═══ EXERCISE TEXT
The low speed spool 30 generally includes an inner shaft 40 that interconnects a fan 42, a low pressure compressor 44 and a low pressure turbine 46. The inner shaft 40 is connected to the fan 42 through a speed change mechanism, which in exemplary gas turbine engine 20 is illustrated as a geared architecture 48 to drive the fan 42 at a lower speed than the low speed spool 30. The high speed spool 32 includes an outer shaft 50 that interconnects a high pressure compressor 52 and high pressure turbine 54. A combustor 56 is arranged in the gas turbine engine 20 between the high pressure compressor 52 and the high pressure turbine 54. The engine static structure 36 is arranged generally between the high pressure turbine 54 and the low pressure turbine 46. The engine static structure 36 further supports the bearing systems 38 in the turbine section 28. The inner shaft 40 and the outer shaft 50 are concentric and rotate via bearing systems 38 about the engine central longitudinal axis A which is collinear with their longitudinal axes.
The core airflow is compressed by the low pressure compressor 44 and then the high pressure compressor 52, is mixed and burned with fuel in the combustor 56 and is then expanded over the high pressure turbine 54 and the low pressure turbine 46. The high and low pressure turbines 54 and 46 rotationally drive the low speed spool 30 and the high speed spool 32, respectively, in response to the expansion. It will be appreciated that each of the positions of the fan section 22, compressor section 24, combustor section 26, turbine section 28, and fan drive gear system 48 may be varied. For example, geared architecture 48 may be located aft of the combustor section 26 or even aft of the turbine section 28, and the fan section 22 may be positioned forward or aft of the location of geared architecture 48.
══════
| WHAT YOU ARE ASKED TO DO |
According to the gas turbine engine text, between which two components is the combustor 56 arranged?
═══ SOURCE INFORMATION
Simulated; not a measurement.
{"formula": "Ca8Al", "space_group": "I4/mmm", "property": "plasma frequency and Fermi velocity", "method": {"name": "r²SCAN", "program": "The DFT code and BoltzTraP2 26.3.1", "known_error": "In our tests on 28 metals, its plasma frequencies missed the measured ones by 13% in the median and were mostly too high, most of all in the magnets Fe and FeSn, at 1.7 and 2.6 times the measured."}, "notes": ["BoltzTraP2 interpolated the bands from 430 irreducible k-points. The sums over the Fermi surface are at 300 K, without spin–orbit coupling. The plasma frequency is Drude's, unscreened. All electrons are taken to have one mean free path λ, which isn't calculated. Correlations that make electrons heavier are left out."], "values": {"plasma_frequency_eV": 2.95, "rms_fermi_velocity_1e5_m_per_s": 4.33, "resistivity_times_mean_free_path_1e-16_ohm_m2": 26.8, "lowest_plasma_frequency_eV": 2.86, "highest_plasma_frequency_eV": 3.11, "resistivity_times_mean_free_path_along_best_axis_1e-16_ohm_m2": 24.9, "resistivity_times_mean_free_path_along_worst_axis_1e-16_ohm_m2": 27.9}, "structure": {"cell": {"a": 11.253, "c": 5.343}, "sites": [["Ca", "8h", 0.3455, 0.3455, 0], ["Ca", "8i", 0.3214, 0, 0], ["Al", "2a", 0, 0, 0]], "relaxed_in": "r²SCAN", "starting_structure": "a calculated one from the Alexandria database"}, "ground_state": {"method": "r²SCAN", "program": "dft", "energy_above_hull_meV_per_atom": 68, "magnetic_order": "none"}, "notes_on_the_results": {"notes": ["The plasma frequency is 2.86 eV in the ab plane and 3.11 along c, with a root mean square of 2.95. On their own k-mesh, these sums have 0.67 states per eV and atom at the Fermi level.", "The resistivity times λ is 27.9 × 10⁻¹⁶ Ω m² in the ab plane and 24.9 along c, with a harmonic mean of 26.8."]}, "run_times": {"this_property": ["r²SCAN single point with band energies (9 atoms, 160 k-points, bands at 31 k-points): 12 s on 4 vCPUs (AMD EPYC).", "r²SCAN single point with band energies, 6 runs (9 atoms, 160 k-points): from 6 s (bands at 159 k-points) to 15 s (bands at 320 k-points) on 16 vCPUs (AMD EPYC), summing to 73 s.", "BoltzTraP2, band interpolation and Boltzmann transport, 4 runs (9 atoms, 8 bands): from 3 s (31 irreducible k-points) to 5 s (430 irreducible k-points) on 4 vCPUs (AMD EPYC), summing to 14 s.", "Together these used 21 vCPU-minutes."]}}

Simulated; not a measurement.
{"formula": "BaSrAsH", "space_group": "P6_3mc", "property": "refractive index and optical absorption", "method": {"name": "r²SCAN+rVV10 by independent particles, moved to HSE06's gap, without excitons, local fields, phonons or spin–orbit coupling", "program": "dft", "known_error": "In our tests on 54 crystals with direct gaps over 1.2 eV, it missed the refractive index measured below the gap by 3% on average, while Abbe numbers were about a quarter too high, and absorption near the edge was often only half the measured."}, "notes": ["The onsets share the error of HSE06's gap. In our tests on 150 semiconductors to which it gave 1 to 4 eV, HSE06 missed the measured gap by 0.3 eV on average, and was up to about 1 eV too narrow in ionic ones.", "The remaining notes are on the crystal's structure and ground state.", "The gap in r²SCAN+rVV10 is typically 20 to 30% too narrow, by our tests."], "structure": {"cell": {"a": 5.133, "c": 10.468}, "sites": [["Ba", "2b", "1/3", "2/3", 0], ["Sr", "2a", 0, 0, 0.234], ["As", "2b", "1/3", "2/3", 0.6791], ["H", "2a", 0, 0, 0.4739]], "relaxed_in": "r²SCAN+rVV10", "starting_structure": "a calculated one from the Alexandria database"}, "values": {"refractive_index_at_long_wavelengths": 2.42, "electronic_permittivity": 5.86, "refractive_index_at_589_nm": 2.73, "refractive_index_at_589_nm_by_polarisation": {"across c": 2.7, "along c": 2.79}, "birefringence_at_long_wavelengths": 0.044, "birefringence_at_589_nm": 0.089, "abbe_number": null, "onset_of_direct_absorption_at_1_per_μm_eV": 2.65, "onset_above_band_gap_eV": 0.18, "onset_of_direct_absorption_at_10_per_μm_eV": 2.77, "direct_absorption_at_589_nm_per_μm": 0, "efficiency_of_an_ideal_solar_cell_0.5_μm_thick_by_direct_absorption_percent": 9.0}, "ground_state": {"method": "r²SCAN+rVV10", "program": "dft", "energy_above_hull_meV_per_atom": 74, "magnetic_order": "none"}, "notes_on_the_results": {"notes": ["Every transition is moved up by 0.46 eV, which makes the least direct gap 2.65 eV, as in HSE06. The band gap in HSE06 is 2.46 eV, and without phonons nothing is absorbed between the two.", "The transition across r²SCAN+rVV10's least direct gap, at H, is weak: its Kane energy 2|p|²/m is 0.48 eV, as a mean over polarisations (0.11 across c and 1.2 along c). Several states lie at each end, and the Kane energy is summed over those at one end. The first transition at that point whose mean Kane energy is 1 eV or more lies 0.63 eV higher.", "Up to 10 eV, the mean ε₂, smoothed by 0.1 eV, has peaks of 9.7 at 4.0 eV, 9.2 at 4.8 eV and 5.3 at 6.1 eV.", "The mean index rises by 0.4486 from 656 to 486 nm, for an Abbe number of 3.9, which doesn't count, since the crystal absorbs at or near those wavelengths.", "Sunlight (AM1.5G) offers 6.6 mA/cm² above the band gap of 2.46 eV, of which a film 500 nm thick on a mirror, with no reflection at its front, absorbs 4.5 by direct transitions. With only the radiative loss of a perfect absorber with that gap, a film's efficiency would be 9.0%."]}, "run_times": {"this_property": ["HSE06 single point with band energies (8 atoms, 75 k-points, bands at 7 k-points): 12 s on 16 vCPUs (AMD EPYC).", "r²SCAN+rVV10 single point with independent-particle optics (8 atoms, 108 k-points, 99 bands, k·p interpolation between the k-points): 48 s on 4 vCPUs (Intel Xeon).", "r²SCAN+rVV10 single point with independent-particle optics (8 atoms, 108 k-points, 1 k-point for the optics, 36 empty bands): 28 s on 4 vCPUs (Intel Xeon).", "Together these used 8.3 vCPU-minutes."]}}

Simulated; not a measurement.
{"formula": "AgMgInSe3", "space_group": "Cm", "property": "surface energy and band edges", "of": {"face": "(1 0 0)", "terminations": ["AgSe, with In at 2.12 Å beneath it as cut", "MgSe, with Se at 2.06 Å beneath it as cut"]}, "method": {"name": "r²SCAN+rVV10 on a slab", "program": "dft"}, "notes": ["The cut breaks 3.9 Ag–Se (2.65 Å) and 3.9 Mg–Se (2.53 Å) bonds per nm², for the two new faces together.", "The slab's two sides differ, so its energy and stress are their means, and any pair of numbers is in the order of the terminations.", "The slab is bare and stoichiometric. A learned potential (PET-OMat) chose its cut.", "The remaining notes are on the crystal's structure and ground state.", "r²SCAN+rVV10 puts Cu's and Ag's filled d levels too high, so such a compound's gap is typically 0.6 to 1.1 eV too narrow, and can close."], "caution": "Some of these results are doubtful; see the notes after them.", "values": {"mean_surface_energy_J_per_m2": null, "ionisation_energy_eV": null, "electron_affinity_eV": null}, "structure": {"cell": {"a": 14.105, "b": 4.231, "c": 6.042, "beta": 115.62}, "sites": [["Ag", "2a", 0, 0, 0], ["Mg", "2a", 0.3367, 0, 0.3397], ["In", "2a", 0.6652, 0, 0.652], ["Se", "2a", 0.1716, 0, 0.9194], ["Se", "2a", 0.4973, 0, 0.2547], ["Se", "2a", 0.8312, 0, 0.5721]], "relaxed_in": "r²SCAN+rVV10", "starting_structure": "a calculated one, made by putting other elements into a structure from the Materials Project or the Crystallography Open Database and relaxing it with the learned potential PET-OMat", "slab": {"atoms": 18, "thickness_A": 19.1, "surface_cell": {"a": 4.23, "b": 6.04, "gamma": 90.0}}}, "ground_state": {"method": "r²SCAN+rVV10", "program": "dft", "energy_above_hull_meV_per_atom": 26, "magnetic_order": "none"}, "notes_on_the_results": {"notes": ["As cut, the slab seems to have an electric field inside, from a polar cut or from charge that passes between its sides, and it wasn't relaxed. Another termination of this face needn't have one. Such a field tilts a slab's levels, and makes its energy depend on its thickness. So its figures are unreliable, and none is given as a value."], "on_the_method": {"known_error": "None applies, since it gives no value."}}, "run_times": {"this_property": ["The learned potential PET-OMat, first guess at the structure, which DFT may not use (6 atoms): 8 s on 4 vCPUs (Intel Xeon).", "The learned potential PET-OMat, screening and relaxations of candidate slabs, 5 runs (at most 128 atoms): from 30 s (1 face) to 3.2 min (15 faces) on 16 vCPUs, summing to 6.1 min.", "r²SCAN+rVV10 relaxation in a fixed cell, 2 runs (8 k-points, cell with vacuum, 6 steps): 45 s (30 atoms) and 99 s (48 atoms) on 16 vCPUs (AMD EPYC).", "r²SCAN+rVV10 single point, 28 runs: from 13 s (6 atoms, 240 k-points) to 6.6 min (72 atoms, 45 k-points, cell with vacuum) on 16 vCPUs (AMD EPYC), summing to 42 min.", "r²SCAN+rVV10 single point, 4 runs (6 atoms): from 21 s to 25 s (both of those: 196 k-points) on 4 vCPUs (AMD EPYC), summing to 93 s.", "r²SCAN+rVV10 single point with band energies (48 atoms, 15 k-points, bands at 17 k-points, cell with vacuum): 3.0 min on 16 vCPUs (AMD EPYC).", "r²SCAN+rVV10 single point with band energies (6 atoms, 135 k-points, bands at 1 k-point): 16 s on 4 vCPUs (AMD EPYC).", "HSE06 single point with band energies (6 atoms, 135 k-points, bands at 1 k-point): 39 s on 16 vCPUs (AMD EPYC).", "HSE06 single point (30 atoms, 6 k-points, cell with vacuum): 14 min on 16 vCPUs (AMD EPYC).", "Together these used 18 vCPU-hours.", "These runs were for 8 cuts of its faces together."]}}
══════
═══ SOURCE INFORMATION
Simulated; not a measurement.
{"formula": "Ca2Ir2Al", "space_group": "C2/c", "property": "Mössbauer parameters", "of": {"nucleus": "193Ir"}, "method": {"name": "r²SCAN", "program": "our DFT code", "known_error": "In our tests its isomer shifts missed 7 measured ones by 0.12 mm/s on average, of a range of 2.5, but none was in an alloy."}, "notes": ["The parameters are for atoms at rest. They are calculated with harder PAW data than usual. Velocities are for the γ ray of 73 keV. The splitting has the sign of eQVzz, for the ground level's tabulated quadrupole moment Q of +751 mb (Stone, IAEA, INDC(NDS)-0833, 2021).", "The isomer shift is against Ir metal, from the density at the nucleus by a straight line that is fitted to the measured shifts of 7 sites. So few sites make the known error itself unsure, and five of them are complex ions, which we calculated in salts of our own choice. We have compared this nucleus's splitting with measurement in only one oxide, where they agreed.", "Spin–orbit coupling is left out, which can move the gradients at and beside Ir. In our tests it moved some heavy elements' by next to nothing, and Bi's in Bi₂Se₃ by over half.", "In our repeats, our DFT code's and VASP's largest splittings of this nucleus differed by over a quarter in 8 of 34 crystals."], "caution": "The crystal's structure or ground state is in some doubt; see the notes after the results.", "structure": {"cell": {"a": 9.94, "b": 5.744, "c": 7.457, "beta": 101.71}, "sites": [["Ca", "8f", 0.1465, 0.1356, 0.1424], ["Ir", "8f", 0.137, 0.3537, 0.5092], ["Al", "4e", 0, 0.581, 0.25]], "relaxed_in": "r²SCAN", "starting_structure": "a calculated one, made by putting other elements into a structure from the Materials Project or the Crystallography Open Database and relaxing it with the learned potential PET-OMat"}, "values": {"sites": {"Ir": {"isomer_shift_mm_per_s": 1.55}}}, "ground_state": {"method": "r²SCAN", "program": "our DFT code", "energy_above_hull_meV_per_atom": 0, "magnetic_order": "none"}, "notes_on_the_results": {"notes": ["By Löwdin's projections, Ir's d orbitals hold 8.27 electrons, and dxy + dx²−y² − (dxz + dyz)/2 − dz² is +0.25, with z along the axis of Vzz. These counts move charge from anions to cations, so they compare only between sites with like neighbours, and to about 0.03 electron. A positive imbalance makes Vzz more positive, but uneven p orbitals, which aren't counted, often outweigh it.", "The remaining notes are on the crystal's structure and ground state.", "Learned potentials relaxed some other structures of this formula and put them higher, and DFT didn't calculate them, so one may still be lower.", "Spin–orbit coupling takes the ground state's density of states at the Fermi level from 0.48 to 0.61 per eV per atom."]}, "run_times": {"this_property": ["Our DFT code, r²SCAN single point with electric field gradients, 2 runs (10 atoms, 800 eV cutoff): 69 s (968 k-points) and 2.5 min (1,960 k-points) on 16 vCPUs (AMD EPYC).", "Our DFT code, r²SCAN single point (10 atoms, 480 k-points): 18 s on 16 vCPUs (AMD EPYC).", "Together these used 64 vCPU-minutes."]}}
══════
| TASK RESULT |
The high pressure compressor 52 and the high pressure turbine 54.